American foreign aid landed in the pockets of the tribal supporters of our African allies, stoking armed conflict with the members of opposing tribes. During Cold War I, the outcomes of foreign aid were abysmal. Per capita incomes in sub-Saharan Africa in the 1990s were much the same as in the 1960s before those nations became independent. It’s likely the same will occur in Cold War II because longstanding ethnic-tribal and religious conflicts in Africa haven’t really changed.

Throughout the Cold War, African nations were hosting, officially or unofficially, internal national leadership competitions. A candidate from one tribal-ethnic group aligned with the First World and another tribal-ethnic group with the Second World. This was a recipe for deadly and damaging civil wars that doubled as First- and Second-World proxy wars.

There were more than 100 African civil wars during Cold War I. In the end, there was little gain for either communism or democracy. National tribal-ethnic leaders professing to be communist, anti-communist, or democratic were virtually all dictators. First and Second world powers condoned despotism, corruption, terrorism, and racism because speaking out risked alienating an alleged ideological ally.

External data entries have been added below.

O 4.112 2.79 17.126
O 9.744 8.491 17.084
O 8.942 5.067 17.324
O 3.294 5.539 17.259
Al 0.347 1.008 17.64
O 0.403 4.723 17.653
O 7.324 7.395 17.711
Al 2.096 10.486 17.727
Al 6.968 3.063 17.762
Al 10.142 3.562 17.765
Al 5.674 7.794 18.223
O 2.017 1.102 18.335
O 8.641 2.728 18.252
Al 1.94 5.185 18.422
Al 8.667 6.451 18.381
O 9.732 11.204 18.518
Al 3.385 2.168 18.594
O 0.6 9.051 18.562
Al 7.101 10.394 18.559
Al 9.907 9.134 18.917
O 5.574 9.492 18.894
O 10.831 2.484 19.156
O 2.453 3.581 19.231
O 2.755 9.965 19.257
Al 9.219 1.433 19.41
O 6.195 3.519 19.396
O 9.813 7.285 19.408
O 4.658 1.189 19.495
O 8.188 9.38 19.533
O 7.429 0.831 19.583
O 5.382 6.497 19.552
O 1.718 6.441 19.682
Al 4.335 10.468 19.674
O 8.159 5.518 19.79
Al 1.787 8.464 19.806
Al 6.493 5.16 19.99
Al 1.106 2.839 20.146
Al 6.017 2.044 20.419
O 3.349 8.136 20.643
Al 9.445 6.335 20.926
O 10.2 9.713 20.942
O 1.585 1.358 21.06
Al 4.419 6.915 21.084
O 9.677 1.181 21.204
O 0.679 4.183 21.183
Al 8.502 9.221 21.341
Al 1.515 5.827 21.422
O 4.496 10.33 21.443
Al 11.208 0.254 21.49
O 1.359 9.179 21.495
O 4.463 2.563 21.617
O 3.433 5.477 21.616
O -0.055 6.879 21.721
O 8.265 7.437 21.677
O 7.253 2.361 21.795
O 6.465 5.176 21.814
O 5.717 7.901 21.884
O 9.262 4.731 22.031
O 7.272 10.384 21.959
Al 3.059 1.44 22.138
Al 3.017 9.334 22.059
Al 8.295 0.957 22.374
Al 7.676 3.978 22.532
Al -0.016 8.568 22.511
Al 5.758 9.624 22.49
Al 3.964 4.065 22.62
Al 6.895 6.818 22.579
Al 10.845 4.218 22.736
O 3.496 8.04 23.143
O 9.347 9.145 23.113
O 2.774 10.962 23.067
O 0.378 0.308 23.151
O 2.631 2.809 23.187
O 1.221 5.266 23.221
H 5.364 1.782 23.503
H 9.718 6.285 23.617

The first decade of the post-Cold War period permitted first-world democracies to secure commitments to a multi-party democracy that would provide an opportunity to address racism in exchange for foreign aid. However, in the early 2000s, China became an alternative source of foreign aid with no conditions on governing or racism. China doesn’t care about despotism or racism in Africa; it cares about access to its natural resources.

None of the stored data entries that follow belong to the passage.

H 1.069 9.245 14.524
H 5.988 9.246 14.524

A slab (Al32C6Co32H18), relaxed in rev-vdW-DF2 with the first 32 atoms held:
88
Lattice="9.8332 0 0 -3.2777 9.2708 0 0 0 22.5" pbc="T T F"
Al 0 0 6
Co 2.458 0 6
Al 4.917 0 6
Co 7.375 0 6
Co -0.819 2.318 6
Al 1.639 2.318 6
Co 4.097 2.318 6
Al 6.555 2.318 6
Al -1.639 4.635 6
Co 0.819 4.635 6
Al 3.278 4.635 6
Co 5.736 4.635 6
Co -2.458 6.953 6
Al 0 6.953 6
Co 2.458 6.953 6
Al 4.917 6.953 6
Co 0.819 1.159 8.007
Al 3.278 1.159 8.007
Co 5.736 1.159 8.007
Al 8.194 1.159 8.007
Al 0 3.477 8.007
Co 2.458 3.477 8.007
Al 4.917 3.477 8.007
Co 7.375 3.477 8.007
Co -0.819 5.794 8.007
Al 1.639 5.794 8.007
Co 4.097 5.794 8.007
Al 6.555 5.794 8.007
Al -1.639 8.112 8.007
Co 0.819 8.112 8.007
Al 3.278 8.112 8.007
Co 5.736 8.112 8.007
Co 2.478 0.004 9.999
Co 7.394 0.004 9.999
Co -0.816 2.311 9.995
Al 1.638 2.316 9.984
Co 4.101 2.311 9.995
Al 6.554 2.316 9.984
Co 0.8 4.636 9.986
Al 3.252 4.638 10.028
Co 5.717 4.636 9.987
Al 8.169 4.637 10.028
Co 2.449 6.963 10.008
Co 7.366 6.963 10.008
Al 0.017 0.008 10.052
Al 4.934 0.008 10.052
Al -0.012 6.958 10.064
Al 4.905 6.958 10.064
Co 2.315 3.444 11.947
Co 7.231 3.444 11.948
Co 0.863 1.288 11.988
Co 5.779 1.288 11.988
Al -0.116 3.551 12.034
Al 4.8 3.551 12.034
Co -0.921 5.778 12.04
Al 1.569 5.788 12.031
Co 3.995 5.778 12.04
Al 6.486 5.788 12.031
Al -1.629 8.146 12.047
Al 3.288 8.147 12.047
Al 3.332 1.154 12.053
Al 8.249 1.154 12.052
Co 0.843 8.139 12.089
Co 5.76 8.139 12.089
C 2.083 2.04 13.613
C 7 2.039 13.613
H 2.126 3.125 13.909
H 7.044 3.123 13.91
C -0.415 5.076 13.929
C 4.498 5.077 13.931
H 1.095 1.667 13.99
H 6.013 1.666 13.992
C 0.586 8.351 14.102
C 5.506 8.352 14.102
H 2.848 1.532 14.234
H 7.766 1.531 14.233
H -0.427 4.013 14.261
H 4.487 4.014 14.263
H 0.511 5.492 14.363
H 5.423 5.495 14.364
H -1.265 5.535 14.46
H 3.647 5.536 14.462
H 1.099 7.479 14.538
H 6.019 7.481 14.539
H -0.449 8.326 14.488
H 4.471 8.326 14.488
H 1.073 9.245 14.525
H 5.991 9.246 14.524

Saudi Arabia also began dispensing foreign aid to those interested in adopting Islamism, and it, too, does not care about racism or despotism. The Saudi timing was not arbitrary. More than half of African countries have healthy Islamic minorities (>10 percent) or true Islamic majorities. Many Africans have been receptive to Islamism as a solution for their divide-and-conquer racist rule. Foreign aid from western and non-western sources was again motivating racism and terrorism that was increasingly driven by Islamic militancy.

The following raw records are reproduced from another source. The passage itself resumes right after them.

Relaxed structures from a DFT study of these cases:
- a single Ru adatom on bare TaC(100)
- a 2-atom Ru cluster on bare TaC(100)
- a 3-atom Ru cluster on bare TaC(100)
- a 4-atom Ru cluster on bare TaC(100)
- a 5-atom Ru cluster on bare TaC(100)
- a 6-atom Ru cluster on bare TaC(100)

They can include metastable forms and reference structures, such as a clean host or a free molecule. Learned potentials proposed many of the starting structures, and made any amorphous part.

A slab (C52Ru6Ta52, net moment 1.6 μB), relaxed in RPBE with the first 52 atoms held:
110
Lattice="11.3545 0 0 0 11.3545 0 0 0 25.2" pbc="T T F"
C 0 0 2
Ta 2.184 0.437 2
C 4.367 0.873 2
Ta 6.551 1.31 2
C 8.734 1.747 2
Ta 10.918 2.184 2
C 1.747 2.62 2
Ta 3.93 3.057 2
C 6.114 3.494 2
Ta 8.298 3.93 2
C 10.481 4.367 2
Ta 1.31 4.804 2
C 3.494 5.24 2
Ta 5.677 5.677 2
C 7.861 6.114 2
Ta 10.044 6.551 2
C 0.873 6.987 2
Ta 3.057 7.424 2
C 5.24 7.861 2
Ta 7.424 8.298 2
C 9.608 8.734 2
Ta 0.437 9.171 2
C 2.62 9.608 2
Ta 4.804 10.044 2
C 6.987 10.481 2
Ta 9.171 10.918 2
Ta 0 0 4.227
C 2.184 0.437 4.227
Ta 4.367 0.873 4.227
C 6.551 1.31 4.227
Ta 8.734 1.747 4.227
C 10.918 2.184 4.227
Ta 1.747 2.62 4.227
C 3.93 3.057 4.227
Ta 6.114 3.494 4.227
C 8.298 3.93 4.227
Ta 10.481 4.367 4.227
C 1.31 4.804 4.227
Ta 3.494 5.24 4.227
C 5.677 5.677 4.227
Ta 7.861 6.114 4.227
C 10.044 6.551 4.227
Ta 0.873 6.987 4.227
C 3.057 7.424 4.227
Ta 5.24 7.861 4.227
C 7.424 8.298 4.227
Ta 9.608 8.734 4.227
C 0.437 9.171 4.227
Ta 2.62 9.608 4.227
C 4.804 10.044 4.227
Ta 6.987 10.481 4.227
C 9.171 10.918 4.227
Ta 2.196 0.435 6.415
Ta 10.906 2.19 6.404
Ta 3.94 3.068 6.423
Ta 1.298 4.816 6.419
Ta 3.066 7.423 6.417
Ta 0.428 9.149 6.421
Ta 4.825 10.048 6.434
Ta 9.154 10.917 6.426
C 4.365 0.877 6.51
Ta 6.558 1.319 6.534
C 8.742 1.74 6.53
C 1.748 2.621 6.502
C 6.105 3.494 6.515
Ta 8.289 3.922 6.513
C 10.486 4.359 6.529
C 3.483 5.244 6.521
Ta 5.681 5.688 6.509
C 7.859 6.114 6.474
Ta 10.034 6.542 6.531
C 0.877 6.987 6.523
C 5.235 7.871 6.531
Ta 7.425 8.297 6.54
C 9.614 8.738 6.534
C 2.624 9.608 6.5
C 6.988 10.483 6.539
C 0.003 11.349 6.498
Ta 0.028 0.001 8.585
Ta 4.313 0.858 8.621
Ta 1.754 2.617 8.592
Ta 2.612 9.609 8.594
C 6.525 1.299 8.729
Ta 8.799 1.708 8.729
Ta 6.024 3.48 8.736
C 8.307 3.933 8.658
Ta 10.552 4.338 8.707
Ta 3.46 5.24 8.653
C 5.647 5.676 8.651
Ta 7.859 6.115 8.674
C 10.064 6.548 8.656
Ta 0.894 6.991 8.656
Ta 5.181 7.895 8.727
C 7.424 8.323 8.669
Ta 9.658 8.785 8.715
Ta 6.981 10.478 8.706
C 2.176 0.436 8.792
C 10.932 2.173 8.782
C 3.9 3.052 8.771
C 1.318 4.791 8.797
C 3.044 7.44 8.79
C 0.446 9.179 8.785
C 4.786 10.052 8.8
C 9.202 10.91 8.779
Ru 6.935 1.752 10.593
Ru 8.027 4.09 10.625
Ru 5.944 5.772 10.615
Ru 9.716 6.372 10.592
Ru 7.472 7.949 10.604
Ru 7.864 6.017 12.207

A slab (C52Ru6Ta52), relaxed in PBEsol with the first 52 atoms held:
110
Lattice="11.3545 0 0 0 11.3545 0 0 0 25.2" pbc="T T F"
C 0 0 2
Ta 2.184 0.437 2
C 4.367 0.873 2
Ta 6.551 1.31 2
C 8.734 1.747 2
Ta 10.918 2.184 2
C 1.747 2.62 2
Ta 3.93 3.057 2
C 6.114 3.494 2
Ta 8.298 3.93 2
C 10.481 4.367 2
Ta 1.31 4.804 2
C 3.494 5.24 2
Ta 5.677 5.677 2
C 7.861 6.114 2
Ta 10.044 6.551 2
C 0.873 6.987 2
Ta 3.057 7.424 2
C 5.24 7.861 2
Ta 7.424 8.298 2
C 9.608 8.734 2
Ta 0.437 9.171 2
C 2.62 9.608 2
Ta 4.804 10.044 2
C 6.987 10.481 2
Ta 9.171 10.918 2
Ta 0 0 4.227
C 2.184 0.437 4.227
Ta 4.367 0.873 4.227
C 6.551 1.31 4.227
Ta 8.734 1.747 4.227
C 10.918 2.184 4.227
Ta 1.747 2.62 4.227
C 3.93 3.057 4.227
Ta 6.114 3.494 4.227
C 8.298 3.93 4.227
Ta 10.481 4.367 4.227
C 1.31 4.804 4.227
Ta 3.494 5.24 4.227
C 5.677 5.677 4.227
Ta 7.861 6.114 4.227
C 10.044 6.551 4.227
Ta 0.873 6.987 4.227
C 3.057 7.424 4.227
Ta 5.24 7.861 4.227
C 7.424 8.298 4.227
Ta 9.608 8.734 4.227
C 0.437 9.171 4.227
Ta 2.62 9.608 4.227
C 4.804 10.044 4.227
Ta 6.987 10.481 4.227
C 9.171 10.918 4.227
Ta 2.195 0.435 6.377
Ta 10.908 2.19 6.372
Ta 3.936 3.069 6.385
Ta 1.297 4.817 6.383
C 7.858 6.113 6.42
Ta 3.065 7.42 6.38
Ta 0.429 9.149 6.384
Ta 4.825 10.047 6.394
Ta 9.153 10.918 6.391
C 4.363 0.877 6.464
Ta 6.558 1.318 6.483
C 8.743 1.74 6.48
C 1.747 2.622 6.457
C 6.103 3.493 6.465
Ta 8.29 3.921 6.465
C 10.487 4.358 6.48
C 3.483 5.244 6.474
Ta 5.68 5.688 6.461
Ta 10.035 6.541 6.478
C 0.877 6.986 6.476
C 5.234 7.872 6.481
Ta 7.424 8.297 6.485
C 9.615 8.739 6.485
C 2.625 9.607 6.456
C 6.988 10.482 6.492
C 0.003 11.347 6.453
Ta 0.027 0 8.511
Ta 4.313 0.857 8.54
Ta 1.754 2.618 8.516
Ta 2.611 9.608 8.518
Ta 8.803 1.702 8.637
Ta 6.015 3.48 8.641
C 8.31 3.938 8.583
Ta 10.555 4.343 8.618
Ta 3.462 5.241 8.575
C 5.646 5.677 8.569
Ta 7.858 6.119 8.574
C 10.064 6.551 8.581
Ta 0.893 6.99 8.574
Ta 5.183 7.897 8.637
C 7.425 8.324 8.587
Ta 9.654 8.787 8.622
Ta 6.979 10.472 8.618
C 2.176 0.436 8.699
C 6.522 1.297 8.661
C 10.929 2.176 8.693
C 3.899 3.051 8.684
C 1.319 4.791 8.706
C 3.044 7.441 8.7
C 0.443 9.177 8.697
C 4.785 10.051 8.704
C 9.202 10.91 8.691
Ru 6.98 1.809 10.473
Ru 7.964 4.107 10.506
Ru 5.956 5.767 10.489
Ru 9.683 6.33 10.473
Ru 7.456 7.905 10.477
Ru 7.849 6.014 12.04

Kamala had a chance to address racism and terrorism in Africa publicly but, instead, she gave a speech to young people about innovation, and then addressed racism in the United States. Thus, she told young people in nations devastated by racism and slavery about  “the brutality of slavery and the African diaspora,” “where enslaved Africans were once loaded on ships bound for the Americas.”

In fact, very few slaves from the infamous “Castle” were transported to the United States. Almost all went to the Caribbean or Latin America. When Kamala exhorted Ghanaians to learn difficult history, she was apparently telling them to learn American history. Americans, however, don’t need any more lessons on difficult history; they’re inundated with it.

Kamala, therefore, squandered an opportunity to help Ghanaians remember their roles in the Atlantic, intra-African, and Arab slave trades. She would have been on firm ground if she’d said Africans find value in remembering the history of the white oppressors in the Atlantic trade but would find more value if they’d address their own difficult history, which implicates Africans and their Muslim brothers in behaviors that continue today.

Then again, as noted, Kamala’s probably inability to recognize that blacks can be racist will prevent her from addressing the root cause of Africa’s political and economic woes. So, once again, America will exacerbate problems in Africa.

Nana Akufo-Addo, the president of Ghana, is fully aware of Cold War II. He said to Harris:

It raises the very real possibility that once again our continent is going to become the playground for a great power conflict.

Kamala, talking about the evils of racism and terrorism, is doling out America’s cash in a playground where both evils will only grow, contributing to Africa’s economic stagnation without any benefit to America. Why is this administration repeating the errors of America’s past mistakes? And more importantly, why does the government seem determined to hand victory in Cold War II to China and Russia?